5. "Yeah, it really sucks to have the only obstacle to your nomination being a slick-talking liberal hillbilly that constantly reminds your base what a weak candidate you are. But enough about Bill, let me tell you about my problems with Huckabee."

6. "What are the odds? George Soros pays the salaries of my campaign operatives, too!"

7. "You were incredible. Did I say incredible? I meant unbelievable. But enough about your CPAC speech."

8. "Hmmm, so you're saying if we had a 'Human Rights Commission' like Canada, we could get Rush Limbaugh to STFU? I like your thinking, Maverick."

9. "Mrs. Clinton, are you trying to seduce me?"

10. "Sorry, Hill. You're just a little too conservative to be my running mate."

Very Brady Best of duke of red
♪ "Boy the way Glen Miller played, songs that made the hit parade, guys like us we had it made,
those were the days..." ♪

Best of Son Of The Godfather
"X-tasy is freakin' awesome."

Best of Mr. Right
"...And after I'm elected, I appoint you to the Supreme Court. That ought to REALLY drive Limbaugh crazy!"

Best of Robert
Little Timmy, left, works to control his nausea.

Best of jeff
John: "Hey, Hill, thanks for those little blue pills you got from Bill - they were fantastic!"
Hillary: "No problem - it wasn't like he was going to use them with me anyway."

Best of dj
"My newest intern's an 8 year old meth addict!"...""Mine is an elderly Geritol saleswoman that I met while campaigning in Des Moines."

Best of Jack Reacher
"So we're agreed; regardless of who wins, the Fairness Doctrine and punitive IRS audits begin January 21."

Best of lawhawk
Here's the deal. I wont call you Hitler and you won't call me. Deal?

Best of prince of leaves
Why are these two smiling? He just asked her to be his running mate, she just realized how useful the dry run with Vince Foster has become.

Best of ochagirl
A moment of bliss before their extra-strength laxatives kicked in. Never accept cookies from your political opponents.

30 comments:

Anonymous said...

"Yes, John, I use this scarf to hide my neck waddle. Too bad you can't do the same."

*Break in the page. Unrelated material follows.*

0.6088, 0.6636, 0.5215], ["Hf", 0.2183, 0.7539, 0.9485], ["Ta", 0.3981, 0.4709, 0.8425], ["Ta", 0.2535, 0.1338, 0.6853], ["O", 0.2558, 0.5744, 0.8357], ["O", 0.5449, 0.458, 0.5789], ["Hf", 0.6019, 0.2639, 0.8979], ["O", 0.0037, 0.778, 0.953], ["O", 0.9825, 0.3418, 0.6417], ["O", 0.955, 0.1505, 0.6957], ["O", 0.0469, 0.9482, 0.7427], ["Hf", 0.993, 0.2353, 0.4628], ["O", 0.2144, 0.2561, 0.7204], ["O", 0.4878, 0.0695, 0.805], ["O", 0.4238, 0.7799, 0.7941], ["O", 0.4165, 0.6109, 0.6582], ["Hf", 0.5758, 0.7218, 0.6534], ["O", 0.9465, 0.3949, 0.751]]}, "definitions": "The barrier for holes is the channel's valence edge less the insulator's, and that for electrons is the insulator's conduction edge less the channel's. By our own rule, the glass's valence edge passes over one filled level for every 20 anions, which in oxides usually puts it 0.2 to 0.7 eV under the highest, and with nitrogen can put it further. Its conduction edge passes over up to as many empty levels that are spread over fewer than ten atoms.", "run_times": ["r²SCAN and HSE06 on the channel's crystal in our DFT code (8 atoms): 227 s on 16 vCPUs (AMD EPYC).", "melt, quench and vibrations of the glass with PET-MAD, 6 runs (104 atoms): 1,465 to 3,469 s each on 4 vCPUs (AMD EPYC, Intel Xeon).", "r²SCAN relaxation of the glass in our DFT code, 6 runs (104 atoms): 164 to 480 s each on 16 vCPUs (AMD EPYC).", "levels of the glass in our DFT code, once with HSE06 and twice with dielectric-dependent PBE0, 6 runs (104 atoms): 425 to 805 s each on 16 vCPUs (AMD EPYC, Intel Xeon).", "melt and quench of the insulator on the channel with PET-MAD, 10 runs (230 atoms): 568 to 1,726 s each on 16 vCPUs (AMD EPYC, Intel Xeon).", "r²SCAN relaxation of the stack in our DFT code, 10 runs (230 atoms): 247 to 760 s each on 16 vCPUs (Intel Xeon)."]}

Son Of The Godfather said...

"X-tasy is freakin' awesome."

Son Of The Godfather said...

Gozer: "The Traveller has come. Choose and perish."

Venkman: "Is he talking to us?"

Winston: "What's he talking about? Choose what?"

Stantz: "What do you mean "choose?" We don't understand!"

Gozer: "CHOOSE!!"

Spengler: "I think he's saying that since we're about to be sacrificed anyway, we get to choose the form we want him to take."

Son Of The Godfather said...

Apparently, they flock together.

Son Of The Godfather said...

Hillary does NOT pinp out her daughter!!... Hey, is that a John she's sitting with?

Son Of The Godfather said...

"pinp" = "pimp"
"PIMF" = "PIMF"

duke of red said...

"Boy the way Glen Miller played, songs that made the hit parade, guys like us we had it made,
those were the days.
And you know where you were then, girls were girls and men were men, mister we could use a man like Herbert Hoover again.
Didn't need no welfare states everybody pulled his weight,
gee our old Lasalle ran great, those were the daaaaaaaaaays!"

Capt. Queeg said...

"Ya know, he really is awfully clean and articulate.."

"Mmm hmmm."

Mr. Right said...
This comment has been removed by the author.
Mr. Right said...

"Um, Hillary, is that a kielbasa in your pantsuit pocket, or are you just happy to see me?"

Mr. Right said...

"...And after I'm elected, I appoint you to the Supreme Court. That ought to REALLY drive Limbaugh crazy!"

Anonymous said...

Come here you saucy wench. I love it when you talk health care to me.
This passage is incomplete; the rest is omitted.